Sensitivity and precision as a function of LCEL are shown in Figure 4. Sensitivity is low for low LCEL values and tends to increase with increasing LCEL value. Precision however, after an initial increase, tends to decrease slightly as the LCEL value increases. For LCEL values between 0.2 and 0.3, precision values are placed in a range between 0.6 and 0.8, respectively. The two parameters are summarized in the value of the F1_Score whose value as a function of the LCEL are shown in Figure 5. Although the starting values of the F1 Score for manganese and cobalt lithiated oxides are different from each other, they tend to quickly increase with the increase in the LCEL value in both cases.

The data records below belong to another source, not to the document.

Simulation summary

r2SCAN+rVV10 gives Mn2GeSe5 (space group P-3) a min(E_non-FM) − E_FM of 12 meV per magnetic atom.
r2SCAN meta-GGA gives Ti2Li3KF12 (space group P312) a crystallographic density D_x of 1.10 g/cc, an energy above the convex hull of competing phases of 135 meV atom⁻¹ and an E_coh of 4.80 eV/atom.
r2SCAN+rVV10 gives Cu2ReCl6 (space group P-3) a shear elastic modulus of 9 GPa and a tensile modulus of 24 GPa.
r2SCAN+rVV10 gives RuAg3Cl6 (space group P2_1/c) a crystallographic density D_x of 5.09 g/cc, an energy above the convex hull of competing phases of 11 meV atom⁻¹ and an E_coh of 3.13 eV/atom.
r2SCAN meta-GGA gives ZrY3O6 (space group R-3) a net magnetic moment μ of 0.0 Bohr magnetons per atom.
r2SCAN+rVV10 gives a SbBr(10-1) slab (space group P2_1/m) a specific surface energy of 0.1 J/m2.
Experiment gives BP (F-43m) a volume of 11.68 Å³/atom (diffraction). r2SCAN meta-GGA predicts that cubic BP has a mean atomic volume of 12 Å3/atom.
r2SCAN meta-GGA gives Ho8Ir24B5 (space group Pm-3m) a shear elastic modulus of 130.2 GPa and a tensile modulus of 332 GPa.
r2SCAN+rVV10 predicts that the (110) surface of Cr3Mn2 (space group I4/mmm) has a WF of 4.8 eV.
Experimentally, HfN (Fm-3m) has a work function of 3.7 eV. r2SCAN meta-GGA predicts that the (10-11) surface of HfN (space group P63/mmc) has a WF of 3.1 eV.
r2SCAN meta-GGA predicts that CsAs2Cl7 (space group Pnma) has a crystallographic density D_x of 2.75 g/cc, an energy above the convex hull of competing phases of 38 meV atom⁻¹ and an E_coh of 2.68 eV/atom.
r2SCAN meta-GGA predicts that Rh9Zr2Sc5Y4B16 (space group P6/mmm) has a net magnetic moment μ of 0.0 Bohr magnetons per atom.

When the LCEL has reached a threshold value of 0.25, for both materials the value of the F1_Score reaches a value of 0.7 and does not change much for further increases in the LCEL. The selectivity and accuracy of the method are shown in Figure 6. For the lithiated manganese oxides, the selectivity value is slightly lower than 0.8, while for cobalt, it is slightly higher than this value and for both it remains almost constant until the LCEL value reaches 0.25. For further increases in LCEL, there is a steady decline in selectivity. The accuracy is slightly higher when the method is applied to cobalt oxides than to manganese ones; however, for LCEL values higher than 0.2, for both oxides the accuracy value is higher than 0.6. Finally, the FPR is reported in Figure 7. This value is more favourable for cobalt oxides than for manganese ones, but in any case, for small values of the LCEL, it is very low for both. For LCEL values lower than 0.14, the FPR value is lower than 0.26 for both oxides. As the LCEL increases, the FPR value is constant for both manganese and cobalt oxides.

4. Discussion

The choice of an appropriate threshold value of the LCEL is crucial to maximize the results obtained using the model. A threshold value of 0.3 brings several advantages. First, that of decreasing the number of false negatives in favour of true positives and this increases the probability to predict the crystalline structure of an unknown compound. At the same time, the risk of assigning to the test compound a crystalline structure that does not correspond to the truth increases. For this reason, assigning a lower threshold value considerably decreases this possibility but could exclude many true structures by marking them as false or true negative. In fact, this risk is very high for LCEL cut-off values below 0.20. From the obtained result, it is possible to state that a threshold of 0.25 could represent a good trade off to reduce the number of false positives maintaining good selectivity and high precision. Since some cobalt or manganese space groups may not be contained in the training dataset, the program is unable to predict these groups. A better approximation could be obtained by considering only the crystalline classes contained in the iron dataset. This model could be further implemented by generating a learning matrix that contains all three lithiated oxides of manganese, cobalt, and iron and using this matrix to predict the crystalline group of compounds not yet synthesized. Since only some crystalline compounds are capable of intercalating lithium ions, such as stratified materials or those with a spinel structure, the exact prediction of the crystalline group would allow for the directing of the synthesis exclusively towards those compounds which have a structure potentially suitable for interacting reversibly with lithium ions.